▸ **Instructions to follow**
In the thread about the Mahout and Solr recommender, why does Ted Dunning prefer specifying a maximum number of indicators over specifying a fraction of values?

▸ **Document segment**
- - -
Re: Indicator Matrix and Mahout + Solr recommender

Posted by Pat Ferrel <pa...@gmail.com>.

That’s what I thought, also why the total number of indicators is not limitable, right?

For the Spark version, should we allow something like an average number of indicators per item? We will only be supporting LLR with that and as Ted and Ken point out that is the interesting thing to limit. It will mean a non-trivial bit of added processing if specified, obviously.

On May 27, 2014, at 12:00 PM, Sebastian Schelter <ss...@apache.org> wrote:

I have added the threshold merely as a way to increase the performance of RowSimilarityJob. If a threshold is given, some item pairs don't need to be looked at. A simple example is if you use cooccurrence count as similarity measure, and set a threshold of n cooccurrences, than any pair containing an item with less than n interactions can be ignored. IIRC similar techniques are implemented for cosine and jaccard.

Best,
Sebastian



On 05/27/2014 07:08 PM, Pat Ferrel wrote:
>> 
>> On May 27, 2014, at 8:15 AM, Ted Dunning <te...@gmail.com> wrote:
>> 
>> The threshold should not normally be used in the Mahout+Solr deployment
>> style.
> 
> Understood and that’s why an alternative way of specifying a cutoff may be a good idea.
> 
>> 
>> This need is better supported by specifying the maximum number of
>> indicators.  This is mathematically equivalent to specifying a fraction of
>> values, but is more meaningful to users since good values for this number
>> are pretty consistent across different uses (50-100 are reasonable values
>> for most needs larger values are quite plausible).
- - -
▸ **Recorded information**
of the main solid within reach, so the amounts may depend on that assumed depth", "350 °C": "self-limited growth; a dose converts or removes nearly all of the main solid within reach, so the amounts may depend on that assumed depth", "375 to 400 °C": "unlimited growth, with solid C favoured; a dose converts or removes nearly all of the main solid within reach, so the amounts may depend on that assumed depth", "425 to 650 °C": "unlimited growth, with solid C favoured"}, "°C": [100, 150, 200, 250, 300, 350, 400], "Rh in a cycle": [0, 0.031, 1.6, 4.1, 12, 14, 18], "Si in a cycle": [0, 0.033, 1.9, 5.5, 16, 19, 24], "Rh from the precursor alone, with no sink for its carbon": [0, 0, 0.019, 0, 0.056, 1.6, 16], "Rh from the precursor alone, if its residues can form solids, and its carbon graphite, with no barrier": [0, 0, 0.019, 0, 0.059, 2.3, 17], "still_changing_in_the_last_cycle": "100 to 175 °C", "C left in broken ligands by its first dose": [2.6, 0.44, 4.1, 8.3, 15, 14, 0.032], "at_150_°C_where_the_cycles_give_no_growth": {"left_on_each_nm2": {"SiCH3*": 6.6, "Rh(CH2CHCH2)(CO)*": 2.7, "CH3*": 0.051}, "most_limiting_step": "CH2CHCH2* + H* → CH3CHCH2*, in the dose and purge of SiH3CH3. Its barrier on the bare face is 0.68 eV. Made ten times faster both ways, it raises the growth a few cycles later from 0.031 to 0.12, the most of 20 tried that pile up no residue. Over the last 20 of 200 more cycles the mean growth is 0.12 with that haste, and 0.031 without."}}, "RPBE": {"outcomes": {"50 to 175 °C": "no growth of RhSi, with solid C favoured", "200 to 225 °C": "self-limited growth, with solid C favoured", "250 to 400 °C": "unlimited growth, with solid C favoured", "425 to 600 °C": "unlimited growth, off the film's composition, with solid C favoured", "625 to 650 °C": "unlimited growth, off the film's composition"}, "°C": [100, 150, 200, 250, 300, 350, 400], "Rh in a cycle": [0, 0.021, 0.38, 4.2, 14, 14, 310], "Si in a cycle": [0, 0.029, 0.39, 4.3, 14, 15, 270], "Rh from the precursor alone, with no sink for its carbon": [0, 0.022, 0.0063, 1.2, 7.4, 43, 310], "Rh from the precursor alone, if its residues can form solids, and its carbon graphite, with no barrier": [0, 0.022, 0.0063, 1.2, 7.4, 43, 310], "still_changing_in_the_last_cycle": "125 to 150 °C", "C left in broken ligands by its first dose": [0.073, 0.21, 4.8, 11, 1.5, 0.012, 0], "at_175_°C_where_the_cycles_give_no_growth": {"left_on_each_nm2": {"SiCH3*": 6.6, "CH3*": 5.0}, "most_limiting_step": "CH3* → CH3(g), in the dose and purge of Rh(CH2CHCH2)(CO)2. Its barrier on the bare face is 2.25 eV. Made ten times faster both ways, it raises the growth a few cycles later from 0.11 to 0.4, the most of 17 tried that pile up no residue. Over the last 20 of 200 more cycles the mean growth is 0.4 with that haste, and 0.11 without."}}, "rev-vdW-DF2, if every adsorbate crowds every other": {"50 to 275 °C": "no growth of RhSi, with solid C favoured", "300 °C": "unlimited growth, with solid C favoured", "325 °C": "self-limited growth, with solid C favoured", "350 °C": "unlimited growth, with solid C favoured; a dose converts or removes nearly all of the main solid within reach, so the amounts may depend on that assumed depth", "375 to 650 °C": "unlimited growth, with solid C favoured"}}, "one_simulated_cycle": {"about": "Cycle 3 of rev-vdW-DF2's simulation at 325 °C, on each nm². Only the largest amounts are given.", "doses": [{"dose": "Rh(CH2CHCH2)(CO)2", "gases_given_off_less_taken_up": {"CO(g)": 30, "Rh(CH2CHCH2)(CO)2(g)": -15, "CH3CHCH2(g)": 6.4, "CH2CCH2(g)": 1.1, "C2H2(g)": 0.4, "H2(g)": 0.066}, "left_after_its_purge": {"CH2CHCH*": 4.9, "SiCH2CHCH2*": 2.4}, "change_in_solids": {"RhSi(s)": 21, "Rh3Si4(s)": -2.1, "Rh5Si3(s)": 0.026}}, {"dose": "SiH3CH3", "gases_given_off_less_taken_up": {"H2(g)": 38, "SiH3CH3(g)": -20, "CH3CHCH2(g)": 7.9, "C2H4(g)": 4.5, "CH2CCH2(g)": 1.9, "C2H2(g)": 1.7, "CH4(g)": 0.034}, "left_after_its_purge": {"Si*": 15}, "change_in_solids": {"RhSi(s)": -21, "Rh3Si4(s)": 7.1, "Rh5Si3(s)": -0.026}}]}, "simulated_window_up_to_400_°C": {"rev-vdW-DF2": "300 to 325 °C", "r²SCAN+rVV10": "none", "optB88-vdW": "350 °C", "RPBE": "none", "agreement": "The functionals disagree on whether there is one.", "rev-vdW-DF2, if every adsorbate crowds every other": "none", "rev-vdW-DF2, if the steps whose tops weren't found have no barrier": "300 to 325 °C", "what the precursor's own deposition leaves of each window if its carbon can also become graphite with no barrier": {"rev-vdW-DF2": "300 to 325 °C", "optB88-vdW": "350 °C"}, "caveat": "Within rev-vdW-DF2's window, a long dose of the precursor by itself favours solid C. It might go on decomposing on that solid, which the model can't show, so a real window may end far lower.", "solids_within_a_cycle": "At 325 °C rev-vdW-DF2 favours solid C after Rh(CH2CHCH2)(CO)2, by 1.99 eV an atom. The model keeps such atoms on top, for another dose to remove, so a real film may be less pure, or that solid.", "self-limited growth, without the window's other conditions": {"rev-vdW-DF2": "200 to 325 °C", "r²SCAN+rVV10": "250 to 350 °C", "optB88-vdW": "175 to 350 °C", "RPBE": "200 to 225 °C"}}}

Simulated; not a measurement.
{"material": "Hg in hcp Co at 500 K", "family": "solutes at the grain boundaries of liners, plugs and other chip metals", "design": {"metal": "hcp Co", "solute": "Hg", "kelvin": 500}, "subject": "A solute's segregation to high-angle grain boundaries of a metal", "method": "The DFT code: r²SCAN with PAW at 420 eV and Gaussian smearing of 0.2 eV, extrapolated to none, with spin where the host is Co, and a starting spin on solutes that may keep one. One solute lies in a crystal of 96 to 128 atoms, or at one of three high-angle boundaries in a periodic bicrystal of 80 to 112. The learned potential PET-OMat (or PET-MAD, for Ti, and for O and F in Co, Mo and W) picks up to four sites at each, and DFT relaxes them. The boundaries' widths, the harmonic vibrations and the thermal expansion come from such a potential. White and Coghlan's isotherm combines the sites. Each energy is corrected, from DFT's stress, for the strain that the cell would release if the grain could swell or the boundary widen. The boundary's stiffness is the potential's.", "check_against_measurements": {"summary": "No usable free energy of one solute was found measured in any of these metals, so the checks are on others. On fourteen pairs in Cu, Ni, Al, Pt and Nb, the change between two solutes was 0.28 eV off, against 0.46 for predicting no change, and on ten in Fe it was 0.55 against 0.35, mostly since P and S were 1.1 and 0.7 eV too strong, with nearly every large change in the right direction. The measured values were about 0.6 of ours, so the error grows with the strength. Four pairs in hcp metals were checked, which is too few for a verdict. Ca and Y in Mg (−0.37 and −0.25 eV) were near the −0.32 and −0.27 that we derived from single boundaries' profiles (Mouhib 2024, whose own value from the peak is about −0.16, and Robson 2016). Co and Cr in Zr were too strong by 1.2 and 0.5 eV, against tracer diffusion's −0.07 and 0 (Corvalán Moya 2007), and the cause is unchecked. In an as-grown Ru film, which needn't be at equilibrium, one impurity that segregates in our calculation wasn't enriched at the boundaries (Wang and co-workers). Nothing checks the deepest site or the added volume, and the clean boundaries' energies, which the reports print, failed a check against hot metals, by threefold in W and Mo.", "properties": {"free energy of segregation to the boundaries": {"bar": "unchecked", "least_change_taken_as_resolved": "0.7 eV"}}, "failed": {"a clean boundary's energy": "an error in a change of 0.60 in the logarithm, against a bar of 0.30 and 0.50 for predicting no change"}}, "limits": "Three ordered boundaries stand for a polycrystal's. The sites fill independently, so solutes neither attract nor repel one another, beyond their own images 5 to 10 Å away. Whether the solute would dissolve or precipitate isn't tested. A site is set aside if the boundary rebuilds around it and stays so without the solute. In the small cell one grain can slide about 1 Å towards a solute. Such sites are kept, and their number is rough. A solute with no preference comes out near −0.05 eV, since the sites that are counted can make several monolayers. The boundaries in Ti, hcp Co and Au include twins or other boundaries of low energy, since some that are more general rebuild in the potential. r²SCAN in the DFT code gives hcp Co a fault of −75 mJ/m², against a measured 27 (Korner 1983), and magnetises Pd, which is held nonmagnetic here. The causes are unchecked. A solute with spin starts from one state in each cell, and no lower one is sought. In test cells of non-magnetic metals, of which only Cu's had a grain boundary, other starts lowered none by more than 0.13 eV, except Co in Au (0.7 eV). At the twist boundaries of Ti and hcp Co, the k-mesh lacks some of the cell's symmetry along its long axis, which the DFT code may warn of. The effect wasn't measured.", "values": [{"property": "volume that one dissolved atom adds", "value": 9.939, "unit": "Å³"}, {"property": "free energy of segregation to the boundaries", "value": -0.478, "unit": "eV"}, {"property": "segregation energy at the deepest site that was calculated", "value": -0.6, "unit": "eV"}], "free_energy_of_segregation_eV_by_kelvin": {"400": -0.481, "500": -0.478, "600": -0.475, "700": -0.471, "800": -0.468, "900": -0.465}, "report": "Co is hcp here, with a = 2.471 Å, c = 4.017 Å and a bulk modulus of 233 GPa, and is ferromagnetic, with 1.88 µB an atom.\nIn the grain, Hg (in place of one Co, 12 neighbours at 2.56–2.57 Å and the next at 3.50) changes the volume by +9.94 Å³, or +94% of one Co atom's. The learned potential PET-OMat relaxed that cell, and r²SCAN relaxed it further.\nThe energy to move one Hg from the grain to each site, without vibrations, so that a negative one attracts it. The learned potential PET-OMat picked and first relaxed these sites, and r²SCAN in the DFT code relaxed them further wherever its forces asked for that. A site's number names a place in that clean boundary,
- - -
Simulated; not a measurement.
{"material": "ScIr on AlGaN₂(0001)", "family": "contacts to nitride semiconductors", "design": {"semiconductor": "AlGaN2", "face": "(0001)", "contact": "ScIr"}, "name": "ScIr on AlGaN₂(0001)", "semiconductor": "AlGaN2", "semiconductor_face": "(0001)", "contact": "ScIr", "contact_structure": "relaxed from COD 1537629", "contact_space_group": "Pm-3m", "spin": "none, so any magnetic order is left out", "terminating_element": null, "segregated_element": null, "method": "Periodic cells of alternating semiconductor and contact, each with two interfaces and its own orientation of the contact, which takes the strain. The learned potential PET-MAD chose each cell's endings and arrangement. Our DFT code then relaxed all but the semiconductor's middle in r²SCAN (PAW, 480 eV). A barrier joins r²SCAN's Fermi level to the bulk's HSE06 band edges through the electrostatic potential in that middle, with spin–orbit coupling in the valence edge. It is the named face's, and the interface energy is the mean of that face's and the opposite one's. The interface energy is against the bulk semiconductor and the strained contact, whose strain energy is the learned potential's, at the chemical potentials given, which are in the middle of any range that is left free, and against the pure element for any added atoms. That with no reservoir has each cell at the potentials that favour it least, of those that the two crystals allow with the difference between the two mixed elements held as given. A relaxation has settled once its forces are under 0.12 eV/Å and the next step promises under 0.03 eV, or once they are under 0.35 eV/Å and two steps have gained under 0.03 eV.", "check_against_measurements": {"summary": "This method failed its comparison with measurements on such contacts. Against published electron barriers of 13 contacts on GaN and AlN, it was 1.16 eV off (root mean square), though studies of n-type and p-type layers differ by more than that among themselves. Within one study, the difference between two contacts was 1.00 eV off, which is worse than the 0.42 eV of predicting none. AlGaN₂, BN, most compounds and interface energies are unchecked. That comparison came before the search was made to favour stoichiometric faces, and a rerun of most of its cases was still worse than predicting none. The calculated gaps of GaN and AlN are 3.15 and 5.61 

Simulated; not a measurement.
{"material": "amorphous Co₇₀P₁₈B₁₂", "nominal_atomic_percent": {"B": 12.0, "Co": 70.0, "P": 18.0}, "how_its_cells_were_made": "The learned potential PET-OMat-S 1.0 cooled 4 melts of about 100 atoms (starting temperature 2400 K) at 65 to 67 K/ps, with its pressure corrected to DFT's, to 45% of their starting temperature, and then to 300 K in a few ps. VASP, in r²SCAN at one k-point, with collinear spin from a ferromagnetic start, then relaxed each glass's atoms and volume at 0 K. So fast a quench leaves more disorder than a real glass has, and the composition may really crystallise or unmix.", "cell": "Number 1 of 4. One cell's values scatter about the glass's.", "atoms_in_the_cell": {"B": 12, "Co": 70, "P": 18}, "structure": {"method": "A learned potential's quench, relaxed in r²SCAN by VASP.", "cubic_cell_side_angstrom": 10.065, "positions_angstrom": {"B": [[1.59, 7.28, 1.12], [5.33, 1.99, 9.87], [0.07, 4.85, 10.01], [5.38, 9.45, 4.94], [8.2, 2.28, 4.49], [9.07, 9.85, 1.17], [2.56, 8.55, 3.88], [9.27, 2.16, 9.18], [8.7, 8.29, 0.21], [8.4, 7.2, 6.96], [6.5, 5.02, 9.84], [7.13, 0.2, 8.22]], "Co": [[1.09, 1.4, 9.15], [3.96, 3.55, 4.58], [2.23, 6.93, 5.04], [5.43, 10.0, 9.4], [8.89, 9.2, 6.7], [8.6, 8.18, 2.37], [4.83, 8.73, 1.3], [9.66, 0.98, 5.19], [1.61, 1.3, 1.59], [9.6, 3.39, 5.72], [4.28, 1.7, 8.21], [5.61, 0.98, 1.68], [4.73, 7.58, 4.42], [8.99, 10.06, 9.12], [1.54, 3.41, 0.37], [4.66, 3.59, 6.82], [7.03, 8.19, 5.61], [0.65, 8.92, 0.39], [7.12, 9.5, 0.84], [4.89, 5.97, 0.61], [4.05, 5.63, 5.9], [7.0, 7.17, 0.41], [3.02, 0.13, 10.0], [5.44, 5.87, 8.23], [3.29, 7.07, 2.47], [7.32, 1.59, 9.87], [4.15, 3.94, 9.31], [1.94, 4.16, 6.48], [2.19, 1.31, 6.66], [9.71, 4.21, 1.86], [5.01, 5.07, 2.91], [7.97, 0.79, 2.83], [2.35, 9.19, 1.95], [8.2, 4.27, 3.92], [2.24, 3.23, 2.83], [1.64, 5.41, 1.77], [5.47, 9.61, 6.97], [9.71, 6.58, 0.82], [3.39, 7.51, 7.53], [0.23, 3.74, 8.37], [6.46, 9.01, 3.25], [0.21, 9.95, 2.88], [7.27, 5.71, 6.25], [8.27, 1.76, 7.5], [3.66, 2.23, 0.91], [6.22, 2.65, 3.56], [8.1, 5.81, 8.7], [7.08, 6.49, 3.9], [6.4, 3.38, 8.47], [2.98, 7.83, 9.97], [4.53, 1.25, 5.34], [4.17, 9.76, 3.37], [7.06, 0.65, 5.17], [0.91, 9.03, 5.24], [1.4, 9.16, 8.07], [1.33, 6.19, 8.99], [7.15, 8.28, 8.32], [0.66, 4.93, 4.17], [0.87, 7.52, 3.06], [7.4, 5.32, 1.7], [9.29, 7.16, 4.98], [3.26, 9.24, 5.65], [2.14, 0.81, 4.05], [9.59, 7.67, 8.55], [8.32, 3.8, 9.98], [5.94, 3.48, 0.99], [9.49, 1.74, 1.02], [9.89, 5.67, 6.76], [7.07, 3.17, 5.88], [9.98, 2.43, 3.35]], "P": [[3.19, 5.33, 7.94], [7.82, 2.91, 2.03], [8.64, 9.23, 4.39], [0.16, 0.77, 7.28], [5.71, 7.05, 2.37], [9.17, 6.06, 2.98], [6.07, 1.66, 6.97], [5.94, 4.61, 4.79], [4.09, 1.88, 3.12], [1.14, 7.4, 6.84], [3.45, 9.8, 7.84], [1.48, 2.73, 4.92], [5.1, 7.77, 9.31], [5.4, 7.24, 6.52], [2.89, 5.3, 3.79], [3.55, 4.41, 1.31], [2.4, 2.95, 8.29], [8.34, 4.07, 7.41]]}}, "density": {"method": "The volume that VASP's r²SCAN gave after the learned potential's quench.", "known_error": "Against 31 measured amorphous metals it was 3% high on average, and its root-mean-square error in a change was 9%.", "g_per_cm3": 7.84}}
- - -
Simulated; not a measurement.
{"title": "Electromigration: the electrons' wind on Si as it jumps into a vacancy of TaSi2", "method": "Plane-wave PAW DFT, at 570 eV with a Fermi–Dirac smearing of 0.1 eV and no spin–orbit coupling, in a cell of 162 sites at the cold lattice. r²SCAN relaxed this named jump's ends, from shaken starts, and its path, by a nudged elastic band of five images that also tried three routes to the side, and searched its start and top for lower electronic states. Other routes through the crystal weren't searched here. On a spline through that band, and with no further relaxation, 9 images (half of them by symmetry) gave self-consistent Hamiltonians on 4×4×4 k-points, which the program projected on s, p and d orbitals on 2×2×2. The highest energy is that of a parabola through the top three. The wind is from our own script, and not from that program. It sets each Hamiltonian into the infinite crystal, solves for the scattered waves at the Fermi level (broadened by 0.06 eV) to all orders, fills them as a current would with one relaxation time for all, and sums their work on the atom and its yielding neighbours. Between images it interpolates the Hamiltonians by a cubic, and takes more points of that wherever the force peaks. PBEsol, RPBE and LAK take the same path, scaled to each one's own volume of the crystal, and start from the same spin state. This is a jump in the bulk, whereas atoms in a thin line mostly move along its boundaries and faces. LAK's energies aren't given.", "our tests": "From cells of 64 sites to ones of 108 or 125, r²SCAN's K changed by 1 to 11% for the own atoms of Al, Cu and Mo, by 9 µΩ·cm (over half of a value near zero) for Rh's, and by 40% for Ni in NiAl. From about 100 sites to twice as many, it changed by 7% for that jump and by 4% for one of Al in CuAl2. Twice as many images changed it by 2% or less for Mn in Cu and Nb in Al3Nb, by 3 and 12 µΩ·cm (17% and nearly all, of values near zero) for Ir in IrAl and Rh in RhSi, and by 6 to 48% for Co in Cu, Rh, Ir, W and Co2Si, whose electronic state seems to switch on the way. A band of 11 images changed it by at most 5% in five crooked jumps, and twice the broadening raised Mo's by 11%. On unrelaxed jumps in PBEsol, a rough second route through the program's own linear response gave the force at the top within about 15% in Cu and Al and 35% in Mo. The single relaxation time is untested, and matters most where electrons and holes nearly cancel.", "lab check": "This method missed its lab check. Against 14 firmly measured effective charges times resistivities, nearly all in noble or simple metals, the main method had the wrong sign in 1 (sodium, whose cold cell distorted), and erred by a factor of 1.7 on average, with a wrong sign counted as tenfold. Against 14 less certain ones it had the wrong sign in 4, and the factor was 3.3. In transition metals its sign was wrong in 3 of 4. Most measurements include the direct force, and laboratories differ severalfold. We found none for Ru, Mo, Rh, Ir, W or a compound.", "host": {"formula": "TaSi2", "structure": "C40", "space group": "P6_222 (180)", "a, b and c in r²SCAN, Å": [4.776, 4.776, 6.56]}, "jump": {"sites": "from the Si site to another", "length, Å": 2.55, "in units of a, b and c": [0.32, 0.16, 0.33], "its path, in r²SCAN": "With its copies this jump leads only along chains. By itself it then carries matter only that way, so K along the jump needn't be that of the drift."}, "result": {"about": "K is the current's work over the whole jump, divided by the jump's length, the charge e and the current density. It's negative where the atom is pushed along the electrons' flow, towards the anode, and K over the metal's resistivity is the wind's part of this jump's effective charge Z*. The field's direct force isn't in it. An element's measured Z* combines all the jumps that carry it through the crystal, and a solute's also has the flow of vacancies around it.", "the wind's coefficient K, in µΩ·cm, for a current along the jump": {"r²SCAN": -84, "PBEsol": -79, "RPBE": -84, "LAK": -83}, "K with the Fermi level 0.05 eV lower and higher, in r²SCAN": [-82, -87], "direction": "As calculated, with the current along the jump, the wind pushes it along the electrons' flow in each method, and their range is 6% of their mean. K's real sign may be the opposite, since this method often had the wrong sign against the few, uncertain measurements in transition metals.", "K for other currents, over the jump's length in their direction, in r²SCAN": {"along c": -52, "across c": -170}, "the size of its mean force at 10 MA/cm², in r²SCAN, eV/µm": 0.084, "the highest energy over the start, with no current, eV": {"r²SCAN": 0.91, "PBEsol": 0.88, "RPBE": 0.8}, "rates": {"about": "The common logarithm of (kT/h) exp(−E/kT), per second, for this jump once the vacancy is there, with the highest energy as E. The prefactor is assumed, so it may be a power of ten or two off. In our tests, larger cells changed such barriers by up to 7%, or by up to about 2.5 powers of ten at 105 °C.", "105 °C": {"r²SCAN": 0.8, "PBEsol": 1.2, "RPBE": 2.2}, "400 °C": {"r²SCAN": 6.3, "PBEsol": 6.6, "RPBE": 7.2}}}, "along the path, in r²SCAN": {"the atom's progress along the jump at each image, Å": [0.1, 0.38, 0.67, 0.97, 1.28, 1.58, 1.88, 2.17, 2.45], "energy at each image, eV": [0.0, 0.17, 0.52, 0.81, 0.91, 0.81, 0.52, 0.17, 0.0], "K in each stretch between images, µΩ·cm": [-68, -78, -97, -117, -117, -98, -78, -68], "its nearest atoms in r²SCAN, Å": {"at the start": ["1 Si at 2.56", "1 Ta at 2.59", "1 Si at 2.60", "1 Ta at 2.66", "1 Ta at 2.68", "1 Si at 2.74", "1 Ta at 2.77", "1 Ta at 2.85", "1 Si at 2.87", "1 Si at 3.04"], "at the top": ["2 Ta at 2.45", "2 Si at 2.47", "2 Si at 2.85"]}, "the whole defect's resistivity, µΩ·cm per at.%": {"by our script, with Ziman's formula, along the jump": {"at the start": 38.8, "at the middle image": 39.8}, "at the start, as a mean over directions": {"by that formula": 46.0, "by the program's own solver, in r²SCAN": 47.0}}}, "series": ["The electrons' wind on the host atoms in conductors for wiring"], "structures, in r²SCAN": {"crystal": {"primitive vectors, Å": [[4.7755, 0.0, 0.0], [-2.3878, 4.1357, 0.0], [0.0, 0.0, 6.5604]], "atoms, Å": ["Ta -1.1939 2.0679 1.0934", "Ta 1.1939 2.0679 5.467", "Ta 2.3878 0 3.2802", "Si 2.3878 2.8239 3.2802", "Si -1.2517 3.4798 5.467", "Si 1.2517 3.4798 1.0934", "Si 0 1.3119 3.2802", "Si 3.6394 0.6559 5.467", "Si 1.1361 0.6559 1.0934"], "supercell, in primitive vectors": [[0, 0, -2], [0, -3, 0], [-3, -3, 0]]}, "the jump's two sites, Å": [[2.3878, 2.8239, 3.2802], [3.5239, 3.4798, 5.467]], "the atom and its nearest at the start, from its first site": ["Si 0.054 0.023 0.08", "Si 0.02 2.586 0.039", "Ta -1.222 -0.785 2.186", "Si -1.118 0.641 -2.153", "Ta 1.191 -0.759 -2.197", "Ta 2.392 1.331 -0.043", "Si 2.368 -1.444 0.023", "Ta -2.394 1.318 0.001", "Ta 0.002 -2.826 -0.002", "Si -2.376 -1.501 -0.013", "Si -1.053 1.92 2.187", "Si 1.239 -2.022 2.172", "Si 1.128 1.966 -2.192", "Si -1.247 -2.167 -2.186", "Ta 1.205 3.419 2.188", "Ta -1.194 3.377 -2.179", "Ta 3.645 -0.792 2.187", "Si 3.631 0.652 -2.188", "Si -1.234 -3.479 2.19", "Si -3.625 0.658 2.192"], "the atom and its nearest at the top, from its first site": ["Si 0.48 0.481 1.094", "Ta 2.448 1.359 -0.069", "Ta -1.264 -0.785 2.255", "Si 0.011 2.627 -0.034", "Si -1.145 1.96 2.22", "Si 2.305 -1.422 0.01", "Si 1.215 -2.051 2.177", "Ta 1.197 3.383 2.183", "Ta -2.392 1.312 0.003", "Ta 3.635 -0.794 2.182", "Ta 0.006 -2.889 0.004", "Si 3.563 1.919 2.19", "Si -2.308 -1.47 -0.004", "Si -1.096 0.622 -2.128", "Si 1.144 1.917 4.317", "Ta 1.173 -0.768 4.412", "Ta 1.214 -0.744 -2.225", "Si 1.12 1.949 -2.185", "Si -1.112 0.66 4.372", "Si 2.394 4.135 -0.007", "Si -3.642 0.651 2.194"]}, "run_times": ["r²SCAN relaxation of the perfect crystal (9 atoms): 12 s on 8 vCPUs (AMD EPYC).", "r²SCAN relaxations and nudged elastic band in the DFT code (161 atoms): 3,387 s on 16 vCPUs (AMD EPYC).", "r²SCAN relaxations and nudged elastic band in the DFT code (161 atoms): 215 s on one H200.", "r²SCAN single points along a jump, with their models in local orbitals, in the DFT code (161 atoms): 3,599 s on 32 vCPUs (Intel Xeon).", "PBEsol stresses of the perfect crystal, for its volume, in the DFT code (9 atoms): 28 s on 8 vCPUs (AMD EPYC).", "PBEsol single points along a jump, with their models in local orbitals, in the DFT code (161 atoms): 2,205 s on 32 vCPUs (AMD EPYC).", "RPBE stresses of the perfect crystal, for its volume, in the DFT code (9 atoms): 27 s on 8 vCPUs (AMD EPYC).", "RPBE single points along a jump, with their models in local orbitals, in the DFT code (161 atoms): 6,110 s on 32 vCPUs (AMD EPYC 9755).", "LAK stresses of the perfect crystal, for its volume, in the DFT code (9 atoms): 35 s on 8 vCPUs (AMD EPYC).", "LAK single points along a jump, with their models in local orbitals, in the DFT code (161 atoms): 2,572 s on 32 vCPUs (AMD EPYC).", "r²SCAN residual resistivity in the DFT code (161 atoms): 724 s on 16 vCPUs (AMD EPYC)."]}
- - -
▸ **Output for this exercise**
The two are mathematically equivalent, but a maximum number of indicators is more meaningful to users. Good values for that number are fairly consistent across different uses, with 50 to 100 being reasonable for most needs.